In Spanish, they call strawberries, "fresca," which is the same word as "fresh." Fresh strawberries = fresca fresca. Some Spanish speakers, I would assume, think that the word for "fresh" came from the word for strawberries and may assume it is like that in other languages, like how we all use orange and orange. Does "salty" even come from "salt?" I think the better question would be, how come we use the same word for both of these?
555
Well not that I don't agree with you but in Spanish strawberries is "fresa" not "fresca"
No we don't. However, it kinda happens witht the word for sweet and sugar (dulce y azúcar). They're different, but they have a direct correlation. However you can grasp it by the fact that a sweet (un dulce) is sweet flavored because it has sugar in it. I guess it happens with most to all of the languages?

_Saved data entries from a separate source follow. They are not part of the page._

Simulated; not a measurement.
{"material": "amorphous Si₄₃Y₂₆Al₂₄B₇ oxide", "nominal_atomic_percent": {"Al": 8.84, "B": 2.58, "O": 63.17, "Si": 15.84, "Y": 9.58}, "how_its_cells_were_made": "The learned potential PET-MAD-S 1.6 cooled 6 melts of about 101 atoms (starting temperature 4200 to 4500 K) at 110 to 120 K/ps, with its pressure corrected to DFT's, to 45% of their starting temperature, and then to 300 K in a few ps. VASP, in r²SCAN+rVV10 without spin, then relaxed each glass's atoms and volume at 0 K. Springs kept the hot anions from pairing. So fast a quench leaves more disorder than a real glass has, and the composition may really crystallise or unmix.", "cells": 6, "density": {"method": "The volume that VASP's r²SCAN+rVV10 gave after the learned potential's quench.", "known_error": "It was 4% from the measured density (root mean square) in 45 oxide glasses and dense films.", "g_per_cm3": 3.31}, "thermal_conductivity": {"method": "Calculated by the harmonic theory of Allen and Feldman, in r²SCAN+rVV10 without spin, by our plane-wave PAW DFT code. That relaxed each cell's atoms again at its volume, to 0.003 eV/Å, and found its force constants by perturbation theory, at 500 eV and Γ. They were interpolated to 4×4×4 wavevectors, with the long-ranged forces of the Born charges. A mode's diffusivity sums its couplings to the others by the heat flux, and we gave that sum's delta function a Gaussian's standard deviation of 1.3 to 1.4 meV, which is four spacings of the lower half of the modes. The modes have Bose–Einstein statistics, and the structure is frozen at every temperature. Anharmonicity, the long free paths of sound waves, any electrons' heat and a film's interfaces are left out.", "known_error": "It usually reads low, and it failed its check on films. For about 55 bulk oxide glasses at room temperature, it gave a median 0.8 of the measured value, and 0.65 to 1.1 for eight in ten. About a quarter of those were measured as diffusivities, which we multiplied by our own heat capacities. For 19 oxide and nitride films the median was 0.8 too, but that range was 0.5 to 1.6, and it predicted the changes between one laboratory's films no better than assuming none. In–Zn and In–Ga–Zn oxides read 0.45 to 0.75, and no oxide of Hf or Zr could be checked. Other temperatures are nearly unchecked, and the cold values can be much lower still, as Si₃N₄'s was at 100 K.", "numerical_tests": "In tests on three to fourteen oxide cells each, other k-points, a higher cutoff or HSE06 moved the value at 300 K by under 2%. Twice the atoms moved Al₂O₃'s by 2%, and SiO₂'s by −1 ± 8%. VASP's force constants, with our own sum, agreed within 3% in two cells.", "cautions": ["Some of these results are doubtful; see the notes after them."], "at_300_k_w_per_m_k": 0.811, "its_standard_error_over_the_cells": 0.009, "by_cell_at_300_k_w_per_m_k": {"1": 0.79, "2": 0.827, "3": 0.781, "4": 0.816, "5": 0.814, "6": 0.837}, "thermal_diffusivity_at_300_k_mm2_per_s": 0.391, "by_temperature_w_per_m_k": {"100 K": 0.411, "150 K": 0.567, "200 K": 0.676, "250 K": 0.754, "300 K": 0.811, "400 K": 0.887, "500 K": 0.932, "600 K": 0.961}, "notes_on_the_results": {"cautions": ["In cell 6, some interpolated modes away from Γ are imaginary, and are left out."]}}, "minimum_thermal_conductivity": {"method": "Cahill and Pohl's formula, for comparison, with the speeds of sound from Voigt's averages of VASP's r²SCAN+rVV10 elastic constants. For those a learned potential proposed how the ions follow a strain.", "known_error": "For about 75 oxides and nitrides, the value at 300 K was a median 1.0 times the measured one, and 0.7 to 1.6 for eight in ten. Such cells' Young's moduli average about a fifth under the measured ones, so the speeds are probably a tenth low.", "longitudinal_and_transverse_speeds_km_per_s": [5.88, 3.25], "at_300_k_w_per_m_k": 1.1, "at_high_temperature_w_per_m_k": 1.3}, "thermodynamics": {"method": "Our harmonic sums over the same r²SCAN+rVV10 modes of our DFT code, at constant volume.", "known_error": "They weren't checked against measurements. They leave out anharmonicity, expansion, the glass transition and the configurational entropy.", "heat_capacity_j_per_g_k": {"100 K": 0.231, "150 K": 0.362, "200 K": 0.469, "250 K": 0.556, "300 K": 0.626, "400 K": 0.728, "500 K": 0.794, "600 K": 0.838}, "vibrational_entropy_at_300_k_j_per_k_and_mole_of_atoms": 15.6, "zero_point_energy_mev_per_atom": 92.4}, "vibrations": {"method": "Our sums over the same harmonic r²SCAN+rVV10 modes and Allen–Feldman diffusivities of our DFT code, with the cells pooled. A participation ratio is 1 where all atoms share a mode's energy equally.", "known_error": "They weren't checked against measurements. In four cells of various glasses, VASP's wavenumbers agreed within about 5 cm⁻¹ (root mean square). So small a cell describes the lowest band poorly, and overstates a localised mode's participation ratio.", "columns": ["per cent of the modes", "their mean diffusivity in mm²/s", "per cent of the conductivity at 300 K", "their mean participation ratio at Γ", "per cent of the infrared intensity at Γ, by the Born charges of every cell"], "by_wavenumber_per_cm": {"0 to 100": [5.9, 0.795, 18.5, 0.29, 0.6], "100 to 200": [14.3, 0.53, 28.8, 0.37, 2.8], "200 to 300": [14.1, 0.394, 19.6, 0.43, 5.3], "300 to 400": [12.9, 0.326, 13.3, 0.42, 7.2], "400 to 500": [11.5, 0.293, 9.2, 0.4, 11.2], "500 to 600": [8.5, 0.248, 4.9, 0.33, 7.4], "600 to 700": [6.7, 0.192, 2.4, 0.26, 6.4], "700 to 800": [5.6, 0.137, 1.2, 0.19, 7.6], "800 to 900": [4.8, 0.109, 0.6, 0.11, 10.2], "900 to 1000": [5.7, 0.121, 0.6, 0.12, 13.9], "1000 to 1100": [5.6, 0.195, 0.7, 0.13, 14.5], "1100 to 1200": [2.6, 0.166, 0.2, 0.08, 5.6], "1200 to 1300": [0.8, 0.085, 0.0, 0.03, 2.2], "1300 to 1400": [0.4, 0.059, 0.0, 0.02, 2.2], "1400 to 1500": [0.4, 0.057, 0.0, 0.02, 2.0], "1500 to 1600": [0.2, 0.055, 0.0, 0.02, 1.0]}}, "dielectric_response": {"method": "Perturbation theory in r²SCAN+rVV10 by our DFT code, on a shifted 2×2×2 mesh, with the ions' part from the harmonic modes at Γ. One soft mode can dominate that part in a cell, so these are medians over every cell.", "known_error": "These weren't themselves checked against measurements. In 356 oxide cells both constants were a median 2% above those of a method in VASP, whose static constant erred by about 25% against measured oxides. That one was 1.6 to 1.8 times too high for five of nine films with much La or Zr, and only 0.4 to 0.6 of the four highest measured constants, those of Nb₂O₅, SrTa₂O₆, LaLuO₃ and a bismuth borate.", "electronic_dielectric_constant": 2.78, "static_dielectric_constant": 8.46, "mean_born_charges_e": {"Al": 2.78, "B": 2.2, "O": -1.82, "Si": 3.19, "Y": 3.61}}, "run_times": ["r²SCAN+rVV10 relaxation, perturbation theory with a field and Allen–Feldman sums in our DFT code, 6 runs (98 to 103 atoms): 379 to 507 s each on 16 vCPUs (AMD EPYC)."]}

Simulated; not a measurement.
{"formula": "Sb6O5F8", "space_group": "P1", "property": "refractive index and optical absorption", "method": {"name": "r²SCAN+rVV10 by independent particles, moved to HSE06's gap, without excitons, local fields, phonons or spin–orbit coupling", "program": "dft", "known_error": "In our tests on 54 crystals with direct gaps over 1.2 eV, it missed the refractive index measured below the gap by 3% on average, while Abbe numbers were about a quarter too high, and absorption near the edge was often only half the measured."}, "notes": ["Local fields would lower the index and the absorption most for light polarised perpendicular to its chains. If p, d or f levels of Sb form a band edge, spin–orbit coupling mixes them, which can brighten a weak or forbidden transition, though not one that parity forbids, and can shrink the spread between polarisations.", "The remaining notes are on the crystal's structure and ground state.", "The gap in r²SCAN+rVV10 is typically 20 to 30% too narrow, by our tests."], "caution": "The crystal's structure or ground state is in some doubt; see the notes after the results.", "structure": {"cell": {"a": 4.159, "b": 5.947, "c": 13.474, "alpha": 95.64, "beta": 103.94, "gamma": 92.73}, "sites": [["Sb", "1a", 0, 0, 0], ["Sb", "1a", 0.0577, 0.3535, 0.4763], ["Sb", "1a", 0.3362, 0.9469, 0.2966], ["Sb", "1a", 0.279, 0.4853, 0.7994], ["Sb", "1a", 0.6414, 0.3181, 0.1546], ["Sb", "1a", 0.6742, -0.0583, 0.6009], ["O", "1a", 0.1163, 0.2091, 0.1385], ["O", "1a", 0.3566, 0.1611, 0.4184], ["O", "1a", 0.5383, 0.0446, 0.0533], ["O", "1a", 0.7124, 0.1352, 0.2745], ["O", "1a", 1.022, 0.142, 0.5746], ["F", "1a", 0.0349, 0.7244, 0.0662], ["F", "1a", 0.4813, 0.4665, 0.5776], ["F", "1a", 0.3682, 0.7958, 0.8611], ["F", "1a", 0.3876, 0.3891, 0.9359], ["F", "1a", 0.6846, 0.7888, 0.39], ["F", "1a", 0.827, 0.5439, 0.8321], ["F", "1a", 0.7499, 0.0992, 0.7391], ["F", "1a", 1.0387, 0.747, 0.6538]], "relaxed_in": "r²SCAN+rVV10", "starting_structure": "a calculated one from the Materials Project"}, "values": {"refractive_index_at_long_wavelengths": 1.86, "electronic_permittivity": 3.46, "refractive_index_at_589_nm": 1.91, "refractive_index_at_589_nm_by_polarisation": {"nearly perpendicular to the ac plane": 1.87, "at 26° from c": 1.88, "at 11° from a": 1.97}, "birefringence_at_long_wavelengths": 0.086, "birefringence_at_589_nm": 0.096, "abbe_number": 26, "onset_of_direct_absorption_at_1_per_μm_eV": 4.39, "onset_above_band_gap_eV": 0.07, "onset_of_direct_absorption_at_10_per_μm_eV": 4.98, "direct_absorption_at_589_nm_per_μm": 0, "efficiency_of_an_ideal_solar_cell_0.5_μm_thick_by_direct_absorption_percent": 0.0}, "ground_state": {"method": "r²SCAN+rVV10", "program": "dft", "energy_above_hull_meV_per_atom": 56, "magnetic_order": "none"}, "notes_on_the_results": {"notes": ["Every transition is moved up by 0.77 eV, which makes the least direct gap 4.39 eV, as in HSE06. The band gap in HSE06 is 4.33 eV, and without phonons nothing is absorbed between the two.", "The transition across r²SCAN+rVV10's least direct gap, at Γ, is weak: its Kane energy 2|p|²/m is 0.37 eV, as a mean over polarisations. The first transition at that point whose mean Kane energy is 1 eV or more lies 1.41 eV higher.", "Some polarisation reaches 1 per μm at 4.39 eV, and at 4.71 eV all of them do, a spread of 0.32 eV. The first polarisation lies at 17° from b and the last at 29° from c, 82° apart.", "Up to 11 eV, the mean ε₂, smoothed by 0.1 eV, has a peak of 4.4 at 7.0 eV.", "The onsets share the error of HSE06's gap. In our tests on crystals other than halides to which it gave 4 to 6 eV, HSE06 missed 14 measured band gaps by 0.4 eV on average, nearly always too narrow, and 28 edges of absorption by as much, either way.", "The remaining notes are on the crystal's structure and ground state.", "The crystal's relaxation moved far from the starting structure.", "Started from a learned potential's guess instead, DFT relaxes the crystal into another form, with space group P1 and 17.78 Å³ per atom, which is 6 meV per atom lower.", "Another structure of this formula, one from the Materials Project in space group P2_1/c, lies 21 meV per atom below the crystal."]}, "run_times": {"this_property": ["HSE06 single point with band energies (19 atoms, 18 k-points, bands at 8 k-points): 48 s on 16 vCPUs (Intel Xeon).", "r²SCAN+rVV10 single point with independent-particle optics (19 atoms, 60 k-points, 30-point k-mesh for the optics, 153 bands, k·p interpolation between the k-points): 33 s on 16 vCPUs (Intel Xeon).", "r²SCAN+rVV10 single point with independent-particle optics (19 atoms, 60 k-points, 1 k-point for the optics, 36 empty bands): 47 s on 16 vCPUs (Intel Xeon).", "Together these used 34 vCPU-minutes."]}}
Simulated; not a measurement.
{"formula": "K2TlRhBr6", "space_group": "R-3", "property": "refractive index and optical absorption", "method": {"name": "r²SCAN+rVV10 by independent particles, moved to HSE06's gap, without excitons, local fields, phonons or spin–orbit coupling", "program": "dft", "known_error": "In our tests on 54 crystals with direct gaps over 1.2 eV, it missed the refractive index measured below the gap by 3% on average, while Abbe numbers were about a quarter too high, and absorption near the edge was often only half the measured."}, "notes": ["If p, d or f levels of Tl form a band edge, spin–orbit coupling mixes them, which can brighten a weak or forbidden transition, though not one that parity forbids.", "The onsets share the error of HSE06's gap. In our tests on 13 compounds of Ru, Rh or Os without moments, to which it gave under 2.3 eV, HSE06's gap was always wider than the measured one, by 0.35 eV on average.", "In our tests on five halides of Tl or Pb, HSE06's gap with the coupling was 0.4 to 1.0 eV narrower than the measured one.", "Coordinates of k are in the reciprocal axes of the conventional cell.", "The remaining notes are on the crystal's structure and ground state.", "In our tests on compounds of Rh, Ir, Pd, Pt or Au with oxygen or a halogen, the gap in r²SCAN+rVV10 was typically 30 to 50% narrower than HSE06's, which may itself be too wide.", "With spin–orbit coupling a gap in r²SCAN+rVV10 is usually too narrow, so it needn't be nearer the real one than the gap without."], "caution": "Some of these results are doubtful; see the notes after them.", "structure": {"cell": {"a": 7.951, "c": 17.479}, "sites": [["K", "6c", 0, 0, 0.2597], ["Tl", "3a", 0, 0, 0], ["Rh", "3b", 0, 0, 0.5], ["Br", "18f", 0.0521, 0.2805, 0.5814]], "relaxed_in": "r²SCAN+rVV10", "starting_structure": "a calculated one from the Alexandria database"}, "values": {"refractive_index_at_long_wavelengths": 2.19, "electronic_permittivity": 4.81, "refractive_index_at_589_nm": 2.57, "refractive_index_at_589_nm_by_polarisation": {"across c": 2.63, "along c": 2.45}, "birefringence_at_long_wavelengths": 0.068, "birefringence_at_589_nm": 0.177, "abbe_number": null, "onset_of_direct_absorption_at_1_per_μm_eV": 2.33, "onset_above_band_gap_eV": 0.0, "onset_of_direct_absorption_at_10_per_μm_eV": 2.39, "direct_absorption_at_589_nm_per_μm": 0, "efficiency_of_an_ideal_solar_cell_0.5_μm_thick_by_direct_absorption_percent": 15.9}, "ground_state": {"method": "r²SCAN+rVV10", "program": "dft", "energy_above_hull_meV_per_atom": 43, "magnetic_order": "none"}, "notes_on_the_results": {"notes": ["Every transition is moved up by 0.69 eV, which makes the least direct gap 2.33 eV, as in HSE06. That is also its band gap.", "The transition across r²SCAN+rVV10's least direct gap, at a point near k = (0.2, 0.01, 1.25), is weak: its Kane energy 2|p|²/m is 0.40 eV, as a mean over polarisations (0.59 across c and 0.03 along c). The first transition at that point whose mean Kane energy is 1 eV or more lies 2.68 eV higher. But absorption is strong just above that gap, so the transition across the least direct gap doesn't describe the edge.", "The polarisations' onsets lie close together: their spread, from where one reaches 1 per μm to where all do, is 0.04 eV.", "Up to 9 eV, the mean ε₂, smoothed by 0.1 eV, has peaks of 4.2 at 2.8 eV, 5.3 at 3.7 eV and 3.8 at 5.5 eV.", "The mean index rises by 0.3287 from 656 to 486 nm, for an Abbe number of 4.8, which doesn't count, since the crystal absorbs at or near those wavelengths.", "Sunlight (AM1.5G) offers 8.6 mA/cm² above the band gap of 2.33 eV, of which a film 500 nm thick on a mirror, with no reflection at its front, absorbs 8.5. With only the radiative loss of a perfect absorber with that gap, a film's efficiency would be 15.9%.", "Spin–orbit coupling, which is left out, narrows the least direct gap by 0.10 eV, and may move the onsets by as much."]}, "run_times": {"this_property": ["HSE06 single point with band energies (10 atoms, 3×3×3 k-mesh, bands at 5 k-points): 13 s on 16 vCPUs (Intel Xeon).", "r²SCAN+rVV10 single point with independent-particle optics (10 atoms, 4×4×4 k-mesh, 106 bands, k·p interpolation between the k-points): 28 s on 4 vCPUs (Intel Xeon).", "r²SCAN+rVV10 single point with independent-particle optics (10 atoms, 4×4×4 k-mesh, 1 k-point for the optics, 25 empty bands): 15 s on 4 vCPUs (Intel Xeon).", "Together these used 6.3 vCPU-minutes."]}}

That's just how Asian languages evolved. A lot of other languages use different words for the mineral vs the flavor/sensation. In Korean, it's doubly apparent because 소금 is Korean and 짠 is Sino-Korean. You also have to consider that these translations are not perfect or absolute. For instance, salty could also be 소금기 있는 in certain contexts ("there is salt essense" or "there is saltiness"). On the English side, salt could also be a verb or adjective and could even refer to a different mineral altogether as there are different kinds of salts (i.e. the 9 different kinds used in fireworks.)
498
I get your point, but 짠 (or 짜다) is not Sino-Korean. In fact I don't think ㅉ appears in any Sino-Korean word. The hanja for salt is 염 (鹽), and the hanja for salty is 함 (鹹).